The use of the casino as a “detention facility” irked Brown, who grew up in the surrounding area. “We used to come here and play in that building, so seeing that building used to detain an individual was very traumatic,” she told reporters.

Lopez, Soto, and Brown all stated they witnessed other unnecessarily aggressive contact between officers and people at the festival. Another unnamed bystander who attended the parade said there was as many police at Juneteenth as there usually are at the St. Patrick’s Day parade, which is attended by many more people. She also said she witnessed police checking people’s cups for alcohol, something she said she had never seen at the Delaware Avenue parade. Brown pointed out to reporters that at other large-scale festivals in Buffalo, you don’t see people “surrounded by police officers asking them to put their shirts on, asking them what’s in their backpacks, asking them to stop gathering with their friends.”

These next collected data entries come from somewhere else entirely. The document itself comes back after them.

r2SCAN predicts that a W-for-Ta substitution (W_Ta) (3-fold site) in ordered Ta0.5Nb0.5N (space group P-6, No. 174) (16.7% W) has a N(E) within ~0.4 eV of EF of 0.176 states/eV per atom. r2SCAN predicts that a (10-10) slab of palladium platinum telluride (Pd3PtTe4) (space group P-3m1, No. 164) (10.8 Å film) (remark: doubtful) has a N(E) within ~0.2 eV of EF of 0.461 states/eV per atom.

According to DFT-PBEsol, AlGa3In4P8 (P-4m2, #115) (remark: without LO-TO splitting) has a highest Γ-point phonon frequency of 430 cm^-1.
According to DFT-PBEsol, Hf5Si (R32) (remark: without LO-TO splitting) has a highest Γ-point phonon frequency of 320 cm^-1.
At the PET-OMat-S (machine-learned potential) level, Br6IrLiRb2 (P-3m1, #164) (remark: without LO-TO splitting) shows a highest Γ-point phonon frequency of 247 cm^-1.
According to r2SCAN+D3(BJ), dimagnesium silicate (Mg2SiO4) (P-3m1, #164) (uniaxial strain ε = +2.4% along [1-100]) (remark: without LO-TO splitting) has a highest Γ-point phonon frequency of 989 cm^-1. In experiments on unstrained Mg2SiO4 (Fd-3m), the highest zone-centre phonon is 834 cm⁻¹ (Raman).
At the vdW-DF2 level, AlMn2Mo (Fm-3m, #225) (-4.5% biaxial strain parallel to (001)) (remark: without LO-TO splitting) shows a highest Γ-point phonon frequency of 357 cm^-1.
According to DFT (LDA), InPt2Te3 (P-3m1) (remark: without LO-TO splitting) has a highest Γ-point phonon frequency of 156 cm^-1.
At the DFT-r2SCAN level, LaIr2P2 (I4/mmm) (at 6 GPa) (remark: without LO-TO splitting) shows a highest Γ-point phonon frequency of 420 cm^-1.
At the DFT-r2SCAN level, BaINSr (P-6m2, #187) (remark: without LO-TO splitting) shows a highest Γ-point phonon frequency of 406 cm^-1.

## AgRh₂Zr₂ (space group No. 127), (100)-oriented surface, 3.7 Å thick layer
WC results
calculated energy band gap: 0.00 eV

## CaSiSr (space group No. 216), (110)-oriented surface, 10.4 Å thick layer
evGW0@r²SCAN results
calculated energy band gap: 1.25 eV

## LaSr₂Te₃ (space group No. 164)
vdW-DF results
calculated energy band gap: 0.00 eV

## InAl2Ga2BP6 (space group Cm)
HSEsol results
calculated energy band gap: 1.39 eV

Simulation summary

Crystal  Symmetry  Case  Method  Remark  Calculated energy gap E<sub>g</sub> of the pristine crystal (no fault) [eV]
hexagonal silicon carbide  P6<sub>3</sub>mc  (0001) double Shockley stacking fault (6,2), 4H polytype, Zhdanov notation read towards the Si face, 2% biaxial compressive strain in the plane, fault repeat distance 51 Å  TASK on r2SCAN geometries  not checked against measurements  2.781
Calculated properties

## Na₂TiN₂ in Ibam
r2SCAN results
magnetic moment: 0.0 μB/atom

Simulation summary

Task: estimate the rev-vdW-DF2 result for the reaction Ru(acac)* + O* → Ru* + CH3C(O)2CHC(CH3)O* on Ru(10-15) (acac: acetylacetonate) (remark: a much lower path may exist).
Answer: breaking Ru-C bond distance at the TS 4.04 angstrom, r(C···O) of the newly forming bond in the transition structure 1.91 angstrom, rigid-slab imaginary frequency at the first-order saddle point, given as a positive number 359 cm-1, net adsorbate charge at the transition state from Bader analysis -1.51 e and ZPE correction to the forward barrier 0.00 eV

Task: estimate the rev-vdW-DF2 result for the reaction Ru(tmm)(CO)* → Ru(tmm)* + CO* on Al-terminated RuAl(100) (tmm: trimethylenemethane).
Answer: breaking Ru-C bond distance at the TS 2.44 angstrom, rigid-slab imaginary frequency at the first-order saddle point, given as a positive number 27 cm-1, net adsorbate charge at the transition state from Bader analysis -2.19 e and ZPE correction to the forward barrier 0.00 eV

Task: estimate the rev-vdW-DF2 result for the reaction Ru(Me-amd)(CO)* → Ru(Me-amd)* + CO* on Ru/Si-terminated CsCl-type RuSi(110) (Me-amd: N,N'-dimethylacetamidinate).
Answer: breaking Ru-C bond distance at the TS 2.42 angstrom, rigid-slab imaginary frequency at the first-order saddle point, given as a positive number 110 cm-1, net adsorbate charge at the transition state from Bader analysis -1.17 e and ZPE correction to the forward barrier -0.03 eV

The Buffalo News reported a single arrest during the event: A “’known gang member’” (the News put this in quotes) was seen by police and after “being stopped for questioning,” he “allegedly tried to run away.” He was found with a loaded gun in his pocket. 

Just Resisting posted a flier all around the casino property in the fashion of an official notice to “cease all operations.” “You are to cease all operations immediately,” it read. “Due to the mistreatment, abuse, and violence towards Black and Brown residents of Buffalo, we demand the termination of this building’s use as a detention facility. We demand this building be released for the purpose of Black joy. Failure to abide by this order will result in community resistance.”

The casino is in the final stages of a $2.6 million renovation.

***

About a week ago, the venerable arts space in Allentown known as Dreamland was served a similar “cease all operations” notice, except theirs was legally binding and signed by a Buffalo housing inspector, shuttering them for lack of city licenses for music, dance, and public assembly.

Heading into its fourth year, Dreamland has become the rare art space in Buffalo that realizes the inherent strengths of diversity in community and culture-making, a place where the city’s racial and economic segregation shrivels. In 2014, The Public’s Cory Perla called it a “haven for the avant-garde in Buffalo, and the collective that runs the place has successfully balanced the line between remaining all-inclusive and maintaining a safe environment.”

“There’s really no space in Buffalo run by a diverse mix of queer, people of color, and differently abled people other than us,” Dreamland director Dana McKnight told us.

To tax lawyer Heidi Jones, who was instrumental in helping Dreamland launch in 2014 and is assisting them currently in getting their doors back open, the connection between Dreamland and Juneteenth is clear: “the over-policing of black bodies.”

According to McKnight, someone may have targeted the space and she isn’t sure why. The public assembly license, for example, shouldn’t apply to Dreamland in her estimation because the space is under the square footage allowance for that license. McKnight says she’s had friction with the Allentown Village Society in years past, and McKnight insinuated to the Buffalo News that it was likely that group, responsible for the staging of the annual Allentown Arts Festival, that complained to the city.

In the midst of a social media backlash against AVS last week, we contacted its president, Rita Lippman, who tried to put the allegation to bed. Lippman denied any prior conflict with McKnight or Dreamland and said, “The last thing we would ever do is shut down an arts group. I’m very hurt by this.”

Meantime, friends of the collective have raised over $4,000 for legal and other expenses associated with getting the space back up and running. Jones, McKnight, and others are set to meet with the city’s office of licenses and permits around the time this paper goes to print on Tuesday.

“The response to Dreamland getting shut down has been absolutely breathtaking,” McKnight told The Public. “It’s like: ‘Oh, people do appreciate this.’ We did carve a space for people to actively be themselves outside of the trappings of subculture. All of our work is rooted in really tender justice, and now we see it worked.”